▶ _ACTIVITY_: Take every line from the material that has the word "slab" in it.

▶ _DATASET EXCERPTS_:
>>>>

Computed values

cubic LiTl2InCl6 (Fm-3m) | r²SCAN+rVV10 | bulk-to-shear modulus ratio 1.87 | compressional wave velocity 3.31 km s⁻¹ | transverse acoustic velocity 1.85 km s⁻¹ | mean acoustic wave velocity 2.06 km s⁻¹ | Debye temperature TD 210 K | minimum lattice thermal conductivity 0.46 W/(m·K)
MnTiV2O6 (P1) | r²SCAN+U | bulk-to-shear modulus ratio 2.82 | compressional wave velocity 7.85 km s⁻¹ | transverse acoustic velocity 3.85 km s⁻¹ | mean acoustic wave velocity 4.33 km s⁻¹ | Debye temperature TD 588 K | minimum lattice thermal conductivity 1.8 W/(m·K)
monoclinic Gd4Al4O11 (Pm) | r²SCAN | bulk-to-shear modulus ratio 1.62 | compressional wave velocity 6.72 km s⁻¹ | transverse acoustic velocity 3.91 km s⁻¹ | mean acoustic wave velocity 4.34 km s⁻¹ | Debye temperature TD 584 K | minimum lattice thermal conductivity 1.7 W/(m·K)
tetragonal ZrNbMo2 (P4/mmm) | r²SCAN (remark: metallic, and in good metals electrons carry most of the heat) | bulk-to-shear modulus ratio 4.81 | compressional wave velocity 5.10 km s⁻¹ | transverse acoustic velocity 2.06 km s⁻¹ | mean acoustic wave velocity 2.33 km s⁻¹ | Debye temperature TD 267 K | minimum lattice thermal conductivity 0.76 W/(m·K)
tetragonal ZrFeCoGe2 (I-4m2) | r²SCAN (remark: metallic, and in good metals electrons carry most of the heat) | bulk-to-shear modulus ratio 2.65 | compressional wave velocity 5.34 km s⁻¹ | transverse acoustic velocity 2.68 km s⁻¹ | mean acoustic wave velocity 3.00 km s⁻¹ | Debye temperature TD 362 K | minimum lattice thermal conductivity 0.97 W/(m·K)
rhombohedral Sr2AuAl6Si4 (R-3m) | r²SCAN (remark: metallic, and in good metals electrons carry most of the heat) | bulk-to-shear modulus ratio 1.60 | compressional wave velocity 5.83 km s⁻¹ | transverse acoustic velocity 3.40 km s⁻¹ | mean acoustic wave velocity 3.77 km s⁻¹ | Debye temperature TD 403 K | minimum lattice thermal conductivity 0.91 W/(m·K)
β-NiUO4 | r²SCAN+U | bulk-to-shear modulus ratio 1.89 | compressional wave velocity 5.00 km s⁻¹ | transverse acoustic velocity 2.78 km s⁻¹ | mean acoustic wave velocity 3.10 km s⁻¹ | Debye temperature TD 402 K | minimum lattice thermal conductivity 1.1 W/(m·K)
tetragonal CuFeCrSe4 (P4122) | r²SCAN (remark: metallic, and in good metals electrons carry most of the heat) | bulk-to-shear modulus ratio 2.43 | compressional wave velocity 4.43 km s⁻¹ | transverse acoustic velocity 2.28 km s⁻¹ | mean acoustic wave velocity 2.56 km s⁻¹ | Debye temperature TD 283 K | minimum lattice thermal conductivity 0.69 W/(m·K)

DFT results

MgZnSe2 (Cm) was studied in r2SCAN, where its a equals 27.79 angstrom, its lattice parameter b equals 4.100 angstrom and its unit cell dimension c equals 7.119 angstrom. An isolated sheet of ordered Hf0.25Zr0.75S2 was studied in LDA, where its CBM depth below vacuum equals 5.54 eV. Within PET-OMat-S (machine-learned potential), the (010) surface of orthorhombic dichromium boride (5.5 Å film) is found to have a surface formation energy of 3.56 J m⁻². Within PET-MAD-S 1.6 (machine-learned potential), SrAg2SbAs (#129) is found to have a ΔHf of -0.46 eV/atom.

Calculated properties

Q: What does HSE06@PBE give for MgCd2SnO4 in Amm2 (-1% [010] uniaxial strain)?
A: The calculated band gap Eg is 1.12 eV.

Q: What does revTPSS give for YScGaN3 in I4mm?
A: The calculated band gap Eg is 0.68 eV.

Task: estimate the PBEsol result for Sn3GeO8 in Immm.
Answer: calculated band gap Eg 0.57 eV

Q: What does r²SCAN give for PtNiGe in P3m1?
A: The calculated band gap Eg is 0.00 eV.

Q: What does PBE give for Pt2PdNiSi4 in Pm (at a pressure of 12 GPa)?
A: The calculated band gap Eg is 0.00 eV.

Q: What does LDA give for HgZn5Se6 in Pm?
A: The calculated band gap Eg is 0.66 eV.

Q: What does HSE06@PBE give for ZrWO5 in I4mm (at 6 GPa)?
A: The calculated band gap Eg is 3.31 eV.

Q: What does HSE06@PBE give for SnGeSi2O8 in Cmm2?
A: The calculated band gap Eg is 4.36 eV.

Task: estimate the r²SCAN result for Sr2AgInO4 in P4/mmm (using the Ba2AgInO4 cell parameters).
Answer: calculated band gap Eg 1.56 eV

As measured, unstrained Cs (bcc, Im-3m) has a band gap of 0 eV (a metal, no gap).
Task: estimate the PBE result for Cs in Im-3m (-1.5% biaxial strain in the (111) plane).
Answer: calculated band gap Eg 0.00 eV

Q: What does r²SCAN give for HfTiSi2 in Pmc21 (+1.2% [100] uniaxial strain)?
A: The calculated band gap Eg is 0.00 eV.

Q: What does PBEsol give for full-Heusler TiFe2Sn (+1% (001) biaxial strain)?
A: The calculated band gap Eg is 0.00 eV.

Q: What does PBEsol give for sodium perrhenate (NaReO4) in I41/a (ε_biax = +3.6% in the (001) plane, all other strains zero)?
A: The calculated band gap Eg is 3.69 eV.

Q: What does B3PW91 give for InAlPAs in Cc?
A: The calculated band gap Eg is 2.47 eV.

Q: What does HSE06@PBE give for a 2D slab of BiSb3S6?
A: The calculated band gap Eg is 1.25 eV.

Task: estimate the r²SCAN result for sodium hexafluoroindate (Na3InF6) in Fm-3m (at a pressure of 5 GPa).
Answer: calculated band gap Eg 5.89 eV

Q: What does SCAN give for Ta3Ni3GeSi2 in P-62m (at a pressure of 12 GPa)?
A: The calculated band gap Eg is 0.00 eV.

As measured, unstrained RuAs2 (Pnnm) has an optical gap of 0.8 eV (300 K, direct, approximate).
Q: What does r²SCAN give for ruthenium diarsenide (RuAs2) in Pnnm (using the RuP2 cell parameters)?
A: The calculated band gap Eg is 0.41 eV.

Q: What does r²SCAN give for WZr3Te8 in P-6m2?
A: The calculated band gap Eg is 0.00 eV.

Task: estimate the PBE result for NbZr3N4 in Cmmm (shear strain of +6.75% between the [001] and [100] directions).
Answer: calculated band gap Eg 0.00 eV

Task: estimate the r2SCAN+rVV10 result for W3MoTe8 in P-6m2.
Answer: calculated band gap Eg 0.84 eV

Q: What does PBE give for Ge4S5TeSe2 in Cm (using the Sn4S5TeSe2 cell parameters)?
A: The calculated band gap Eg is 0.00 eV.

In the lab, GaTe0.5Se0.5 (alloy, monoclinic, C2/m) shows a band gap of 1.8 eV (nanostructure, photoluminescence).
Q: What does PBEsol+D3 give for Ga2TeSe in P-6m2 (at a pressure of 2 GPa) (remark: doubtful: the gap is so narrow that the bands may be crossed or inverted)?
A: The calculated band gap Eg is 0.12 eV.

Q: What does HSE06@PBE give for GaN5O14 in I-4?
A: The calculated band gap Eg is 3.93 eV.

Task: estimate the PBEsol+U result for Li2CoMn3O8 in R3m (ε_biax = +1% in the (0001) plane, all other strains zero).
Answer: calculated band gap Eg 0.45 eV

Q: What does PBE give for LiBaLaTeO6 in F-43m?
A: The calculated band gap Eg is 3.06 eV.

As measured, AuBe (P213) has a band gap of 0 eV (a metal, no gap).
Task: estimate the LDA result for AuBe in Pm-3m.
Answer: calculated band gap Eg 0.00 eV

Task: estimate the revTPSS result for spinel germanium nitride (uniaxially strained by +2% along [110], zero transverse strain).
Answer: calculated band gap Eg 1.52 eV

Q: What does HSEsol give for a 2D slab of vanadium(V) oxide (V2O5)?
A: The calculated band gap Eg is 2.91 eV.

As measured, ZnO (F-43m) has a band gap of 3.27 eV (zinc blende).
Q: What does r²SCAN give for zinc oxide (ZnO) in F-43m?
A: The calculated band gap Eg is 1.10 eV.

Q: What does AM05 give for Zr4Al3C6 in P63/mmc (-3% [0001] uniaxial strain)?
A: The calculated band gap Eg is 0.00 eV.

Q: What does PBE give for Na4P3Br3 in Imm2?
A: The calculated band gap Eg is 1.73 eV.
When slip by 1/6[-1-12] on (111) in TaC in Fm-3m is calculated with RPBE on r2SCAN geometries (remark: not checked against measurements), the γ_usf with in-plane atomic positions held fixed and relaxation along the plane normal is 1545 mJ/m² and the γ-surface energy at the full slip vector, atoms relaxed only perpendicular to the slip plane is 577 mJ/m².
We ran LDA on r2SCAN geometries on slip by 1/3[1-100] on (0001) in Cd in P63/mmc (remark: not checked against measurements) and found that its γ_usf with in-plane atomic positions held fixed and relaxation along the plane normal is 81.3 mJ/m² and its γ-surface energy at the full slip vector, atoms relaxed only perpendicular to the slip plane is 68.3 mJ/m².
When [001](110) slip in PdCu in Pm-3m, No. 221 is calculated with r2SCAN (remark: not checked against measurements; the true top may lie between two points), the unstable stacking energy, atoms relaxed laterally as well as along the fault normal is 438 mJ/m² and the fractional slip displacement at the energy maximum, with lateral as well as normal relaxation is 0.26.
We ran LDA on r2SCAN geometries on the γ-line for a rigid shift of 1/3[-1-123] on the (11-22) plane of ZnS (zinc monosulfide) in P63mc, No. 186 (between atomic planes 1.22 Å apart) (remark: not checked against measurements) and found that its unstable stacking energy, atoms relaxed laterally as well as along the fault normal is 1341 mJ/m².
When slip by 1/3[-1-123] on (11-22) in GaP in P63mc (between atomic planes 1.23 Å apart) is calculated with LDA on r2SCAN geometries (remark: not checked against measurements), the unstable stacking energy, atoms relaxed laterally as well as along the fault normal is 2017 mJ/m².
When the γ-line for a rigid shift of 1/6[11-2] on the (111) plane of InSb (indium monoantimonide) in F-43m, No. 216 (in the glide set, under 3% compressive strain along the plane's normal, counting the work against that constant stress) is calculated with PBEsol on r2SCAN geometries (remark: not checked against measurements), the γ_usf with in-plane atomic positions held fixed and relaxation along the plane normal is 993 mJ/m² and the γ-surface energy at the full slip vector, atoms relaxed only perpendicular to the slip plane is 40.8 mJ/m².
We ran RPBE on r2SCAN geometries on slip by 1/2[1-10] on (110) in Ir in Fm-3m (remark: not checked against measurements) and found that its γ_usf with in-plane atomic positions held fixed and relaxation along the plane normal is 1289 mJ/m².
When slip by 1/3[-12-10] on (10-10) in Si in P63/mmc (between atomic planes 1.11 Å apart, between its closer planes) is calculated with PBEsol on r2SCAN geometries (remark: not checked against measurements), the γ_usf with in-plane atomic positions held fixed and relaxation along the plane normal is 2172 mJ/m².
When the γ-line for a rigid shift of 1/2[1-10] on the (110) plane of CdSe (cadmium(II) selenide) in F-43m, No. 216 is calculated with HSE06 on r2SCAN geometries (remark: not checked against measurements), the unstable stacking energy, atoms relaxed laterally as well as along the fault normal is 620 mJ/m².
We ran LDA on r2SCAN geometries on [010](001) slip in Ni2Si (dinickel silicide) in Pnma, No. 62 (between atomic planes 0.61 Å apart, axes b < a < c) (remark: not checked against measurements) and found that its unstable stacking energy, atoms relaxed laterally as well as along the fault normal is 1810 mJ/m².
When slip by 1/2[1-10] on (111) in CaF2 in Fm-3m (between atomic planes 0.79 Å apart, between its closer planes) is calculated with PBEsol on r2SCAN geometries (remark: not checked against measurements; the crystal is soft or unstable, so it depends on the cell's height), the γ_usf with in-plane atomic positions held fixed and relaxation along the plane normal is 2227 mJ/m².
When [001](110) slip in W (wolfram) in Im-3m, No. 229 is calculated with LDA on r2SCAN geometries (remark: not checked against measurements), the γ_usf with in-plane atomic positions held fixed and relaxation along the plane normal is 3431 mJ/m².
Calculations on Mo(CH2CHCH2)4(g) + 2 CH3CH(CH3)OH(g) → Mo(s) + 2 CH3C(CH3)O(g) + 4 CH3CHCH2(g) with ωB97M-V with measured sublimation enthalpies (remark: this method missed its lab check) yield a ΔrH(298 K) of -1.92 eV.
Calculations on the reaction Ru(acac)2(CO)2(g) + 1/9 (CH3)3CNH2(g) → Ru(s) + Hacac(g) + 16/9 CH3CCH(g) + 2 CO2(g) + 1/9 HCN(g) (Hacac: acetylacetone (enol), acac: acetylacetonate) with ωB97M-V with measured sublimation enthalpies (remark: this method missed its lab check) yield a ΔrH(298 K) of 2.70 eV.
With ωB97M-V with measured sublimation enthalpies, we obtain for the reaction 1/2 [RhCl(PF3)2]2(g) + 1/4 CH3OH(g) → Rh(s) + 2 PF3(g) + 1/4 CO(g) + HCl(g) (remark: this method missed its lab check) a ΔrH(298 K) of 0.82 eV.
Calculations on the reaction Ir(acac)3(g) + 69/4 O2(g) → Ir(s) + 15 CO2(g) + 21/2 H2O(g) (acac: acetylacetonate) with ωB97M-V with measured sublimation enthalpies (remark: this method missed its lab check) yield a ΔrH(298 K) of -74.46 eV.
Calculations on the reaction Ti(CH3)Cl3(g) + 7/4 Si2H6(g) → TiSi2(s) + 3/2 SiCl2(g) + 19/4 H2(g) + CH4(g) with CCSD(T) with measured sublimation enthalpies and rev-vdW-DF2's formation energy of the solid yield a ΔrH(298 K) of 0.01 eV.
With CCSD(T) with measured sublimation enthalpies and rev-vdW-DF2's formation energy of the solid, we obtain for the reaction Ni(PF3)4(g) + 1/3 Si3H8(g) → NiSi(s) + 4 PF3(g) + 4/3 H2(g), per Ni(PF3)4 consumed a ΔrH(298 K) of 0.48 eV.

Calculated properties

germanium-I, substitutional Pt atom (Pt(Ge)), spin state with total moment 1 μB for defect charge -1 and 0 μB for defect charge -2
functional: HISS
remark: the spin is unsure; this method missed its lab check
(2−/−) level relative to the valence band maximum: 0.85 eV
(2−/−) level's depth below the conduction band minimum: 0.22 eV
experiment: Ge (Fd-3m): defect level above the valence band = 0.5 eV (single crystal, for Pt, acceptor, second level), defect level below the conduction band = 0.2 eV (for Pt, second acceptor level)

diamond cubic silicon (Fd-3m), substitutional Co atom (Co(Si)), defect charge +1, carrier-phonon scattering not included
functional: r²SCAN + T-matrix and Boltzmann transport
remark: this method missed its lab check on dopants that give free carriers
lattice thermal conductivity κ_L (300 K, 1e17 defects/cm³): 165 W/m-K
κ_ph (T = 300 K, n_def = 1 × 10¹⁸ cm⁻³): 162 W/m-K
lattice thermal conductivity κ_l (300 K, 1e19 defects/cm³): 145 W/m-K
lattice thermal conductivity at 300 K for a defect concentration of 1 × 10²⁰ cm⁻³: 91.3 W/m-K
phononic thermal conductivity at 300 K with 1 × 10²¹ defects per cubic centimetre: 37.9 W/m-K

reaction MoO2F2(g) + e⁻ → MoOF2⁺(g) + O(g) + 2e⁻
functional: PBE0-D3(BJ)//ωB97X-D3(BJ)
remark: not checked against measurements
thermochemical onset at 0 K: 15.71 eV

N2H4 on Mo(110) precovered with 1.7 ethylbenzene molecules per nm², 1.75 nm² cell, PhEt: ethylbenzene
functional: rev-vdW-DF2
remark: the search may have missed a lower arrangement of the layer
q_ads (Bader): -0.03 e
ΔWF on adsorption: -0.33 eV
highest harmonic vibrational frequency of the adsorbate: 3295 1/cm

tetragonal (P42/nmc) Hf0.5Zr0.5O2 with S on 3.12% of the anion sites, fully relaxed Hf16Zr16O62S2 supercell, one special quasi-random structure
functional: r²SCAN+rVV10
remark: the tetragonal cell is distorted, and is tetragonal only on average
S effective coordination number: 3.9
mean bond length of sulfur atoms: 2.545 Å

gas-phase dissociation Htriaz → (CH3)2CHNN + NHiPr, parent molecule: 1,3-diisopropyltriazene
functional: ωB97M-V//ωB97X-D3(BJ)
remark: not checked against measurements
bond dissociation energy D_0: 1.97 eV

InAl7N8 (Cm), Mg on Al's site, an ordered alloy, on the 2a site with 4 N neighbours at a mean 1.91 Å
functional: DFT-HSE06
d_NN(Mg–N) at q = -1: 2.03 Å
magnesium displacement from the lattice site in the -1 charge state: 0.01 Å

isolated slab with 12 metal-atom layers built from bulk ferroelectric Pca21 Hf0.5Zr0.5O2 in the (001) orientation, polarization along the c axis, alternating Hf/Zr layers, per 26 Å² surface cell: 2 adsorbed H2O per side, 1 H⁺ moved from the positive to the negative side
functional: one-shot HSE06 on r²SCAN+rVV10 orbitals and geometries
remark: not checked against measurements; rough, as the bare film leaves this phase
H2O uptake energy per cell with respect to the clean slab (negative values favor uptake): -5.237 eV

SiMe3Cl adsorbed on amorphous SiO2 with 4.1 Si-CH3 per nm², coverage 0.69 × 10¹⁴ cm⁻², molecular state
functional: HSE06-D3//r²SCAN+rVV10
remark: not checked against measurements; one small patch, and a learned potential made the glass
adsorbate binding energy E_b (more negative = stronger binding): -0.57 eV

am-InGaZnO4, Ga atom (bonded to 4 O; 3.91 Å from the defect) at an O vacancy (charge 0; the missing O was bonded to 3 In and 1 Ga; nearest metals In at 1.7 Å, In at 2.2 Å, Ga at 2.2 Å, In at 2.3 Å and Ga at 3.5 Å)
functional: DFT-r2SCAN
remark: not checked against measurements; a learned potential made the glass; it may ionize in a larger cell; with the core hole its sign may differ
initial-state contribution to the Ga 1s binding energy shift from the average over Ga atoms in the defect-free film: -0.26 eV
defect-induced initial-state shift in the Ga 1s binding energy of the same atom: -0.08 eV

the reaction BF3* → BF2* + F* on W(110)
functional: r²SCAN+rVV10//rev-vdW-DF2
remark: the same calculation in rev-vdW-DF2 missed its lab check
E_TS − E_IS, with the adsorbed reactant as initial state: 0.40 eV
energy of the activated complex relative to the reactant in the gas phase: -0.54 eV

(2×2)-O/Ru(0001) (0.25 ML, hcp hollow), surface Ru atom (bonded to 9 Ru, and to N of the adsorbate; 0.9 Å below the adsorbate-free surface's top heavy atom) beside intact adsorbed NO, surface coverage 0.99 nm⁻²
functional: r²SCAN on r²SCAN+rVV10 geometries
Ru Bader charge (ground state): 0.27 e
Bader charge of Ru with the core hole (hole charge included): -0.04 e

vdW-DF2 run on NiTe, sheet, two layers, turned 180°, Te over Ni (remark: doubtful) finished: work function Φ = 5.0 eV
EV93 run on CoSe (cobalt(II) selenide), 2D sheet, two layers, parallel, Se over Se finished: work function Φ = 3.9 eV
HSE12s run on Mn2SSe2, 2D sheet, two layers, parallel, Se over S finished: work function Φ = 6.1 eV
r2SCAN+rVV10 run on GeNi3Te2, 2D sheet, two layers, turned 180°, Te over Ge finished: work function Φ = 4.4 eV
r2SCAN+rVV10 run on FeCl2, sheet, two layers, parallel, Cl over a deeper Cl finished: work function Φ = 5.4 eV
LDA run on GaNi3Te2, 2D sheet, two layers, turned 180°, Te over Ga finished: work function Φ = 4.5 eV
r2SCAN run on S2SnZn, 2D sheet, two layers, turned 180°, S over S (remark: doubtful) finished: work function Φ = 3.3 eV
rVV10 run on InSb2Se, 2D sheet, two layers, parallel, Sb over In (remark: doubtful) finished: work function Φ = 5.4 eV
HSE06+D3(BJ) run on BiHfTe, 2D sheet, two layers, parallel, Te over Te (remark: doubtful) finished: work function Φ = 4.7 eV
HSE06 run on MnSeTe, sheet, two layers, turned 180°, Se over Se (remark: doubtful) finished: work function Φ = 4.8 eV
rVV10 run on ClErH, 2D sheet, two layers, parallel, Cl over H finished: work function Φ = 4.5 eV
r2SCAN+D3(BJ) run on NbSeTe, 2D sheet, two layers, turned 180°, Se over a hollow (remark: doubtful) finished: work function Φ = 5.2 eV
r2SCAN run on PSe2Ti2, 2D sheet finished: work function Φ = 5.4 eV
r2SCAN+D3(BJ) run on InSb2Te4, 2D sheet, two layers, turned 180°, Te over a deeper Te finished: work function Φ = 4.6 eV
PBEsol+D3 run on HgSe2Sn, 2D sheet, two layers, turned 180°, Se over Sn (remark: doubtful) finished: work function Φ = 4.3 eV
mTASK run on Ge2SeTe, 2D sheet, two layers, turned 180°, Se over a deeper Ge (remark: doubtful) finished: work function Φ = 2.7 eV
LDA run on TaS2 (tantalum disulfide), 2D sheet, two layers, turned 180°, S over Ta finished: work function Φ = 6.2 eV
vdW-DF run on AsNi2Se2, 2D sheet, two layers, parallel, Se over As finished: work function Φ = 5.3 eV
v2-sregTM run on CNbSe2Ta, 2D sheet (remark: doubtful) finished: work function Φ = 5.1 eV
r2SCAN+rVV10 run on NpO2F2, sheet, two layers, parallel, O over O (remark: doubtful) finished: work function Φ = 7.6 eV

<<<<

▶ _FINISHED EXERCISE_:
Q: What does HSE06@PBE give for a 2D slab of BiSb3S6?
Q: What does HSEsol give for a 2D slab of vanadium(V) oxide (V2O5)?
isolated slab with 12 metal-atom layers built from bulk ferroelectric Pca21 Hf0.5Zr0.5O2 in the (001) orientation, polarization along the c axis, alternating Hf/Zr layers, per 26 Å² surface cell: 2 adsorbed H2O per side, 1 H⁺ moved from the positive to the negative side
H2O uptake energy per cell with respect to the clean slab (negative values favor uptake): -5.237 eV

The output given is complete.